Lucy Dunn: Missing facts to ‘Is Disney paying its share in Anaheim?’
The LA Times report, Is Disney paying its share in Anaheim?, by its header, select information, and lack of context, leads a reader by the nose to a wrong conclusion. The correct answer, however, is a resounding “yes.” Missing from the story are some undisputed facts:
Fact. Disneyland is Anaheim’s largest taxpayer, by far. Disney paid over $125 million in taxes to Anaheim and its schools last year, and this number continues to grow every year.
Fact. Disneyland is not only Anaheim’s but Orange County’s largest employer, and California’s largest single site employer, with nearly 30,000 direct jobs. Disney’s activity has led to tens of thousands of new jobs in the region’s vibrant tourist economy.
Fact. In the early 1990s, Anaheim suffered blight and congestion.
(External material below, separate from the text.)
Within r2SCAN meta-GGA, Na2MoTcO6 (space group I4/m, tetragonal) is found to have a calculated band gap of 0.00 eV.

First-principles data

When the aqueous conversion of [MoO2(C2H5O2)(OH)(H2O)] (distorted octahedral, singlet, ligand bound by 1 alcohol O and 1 alcohol OH, protonated at coordinated alcohol O) to [MoO2(C2H5O2)(OH)] (trigonal bipyramidal, singlet, ligand bound by 1 alcohol O and 1 alcohol OH, protonated at coordinated alcohol O) (balanced by liquid water; ligand, in any protonation state: ethylene glycol) is calculated with PBE0-D3(BJ)/SMD//B3LYP-D4 with no outer waters (remark: not checked against measurements), the standard ΔG at 25 °C is -4.3 kJ mol⁻¹. When the aqueous conversion of [AsO2(HO2)(OH)]⁻ (tetrahedral, singlet, ligand bound by 1 O, protonated at O) to [AsO(HO2)(OH)3]⁻ (trigonal bipyramidal, singlet, ligand bound by 1 O, protonated at O) (balanced by liquid water; ligand, in any protonation state: peroxide) is calculated with r2SCAN-D4/SMD//B3LYP-D4 with no outer waters (remark: not checked against measurements), the standard ΔG at 25 °C is 22.5 kJ mol⁻¹.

But in 1996, the City of Anaheim, under the bold leadership of its council and Mayor Tom Daly, now Assemblyman, worked with Disney through a public-private partnership to create the Anaheim Resort. Each element of that partnership went through tough negotiations, which residents and visitors now judge a success. The agreement transformed Anaheim into a place of pride. Furthermore, the resort district benefits a wide range of businesses in Anaheim, all contributing to a robust Orange County economy. And driven by Disneyland, the resort district brings a net surplus of $81 million per year, and growing, to Anaheim’s budget.
Fact. Most out-of-towners who visit the Anaheim Resort and Disneyland stay in hotels. Hotel taxes collected in Anaheim have tripled. And hotel taxes are 100% allocated to a city’s general fund, unlike property taxes and sales taxes, which are apportioned among the state, schools, city and county government. Prior Anaheim leaders wisely pushed to maximize the benefit from the Anaheim Resort through hotel taxes, and it’s worked. The most recently approved city budget projects over $155 million in hotel bed tax revenue this upcoming fiscal year—that’s about half of the city’s entire budget, directly attributable to the resort.
Fact. A so-called “gate tax” affects both residents and visitors—any dollar tax paid by a resident or visitor to government means one less dollar spent for goods and services provided by local private sector businesses—the real drivers of a thriving economy. Thankfully, Anaheim agreed not to impose such a gate tax for decades to come in exchange for billions in investment and new attractions.
Fact, the current Tait-Moreno led city council like to deflect onto the resort their own questionable decision-making on societal problems shared by many urban centers. Are they spending their bounty wisely? Anaheim will have a $3 million surplus next year and growing. Sales tax, property tax and TOT are all up in Anaheim. Enhancing parks, adding 10 more police offers and spending tens of millions of dollars to fix city streets highlight their 2017-18 budget. Unfunded pension liabilities caused by past council decisions? Addressing the homeless issue? Anaheim has the resources to do something about it. They are the envy of 33 other O.C. cities.
Fact. This Tait-Moreno “majority” came to power with no mandate. The narrow results were largely driven by a polarizing Presidential election and crowded fields in a new citywide district voting system. While Councilman Moreno won by a mere 72 votes, the pro-business council representative for the new Anaheim Resort voting district, Lucille Kring, was overwhelmingly re-elected.
Anaheim and Disneyland Resort have had a mutually beneficial relationship since 1955 when the park opened in a former orange grove. City residents and business both thrive if their political leaders thoughtfully spend the riches entrusted to them.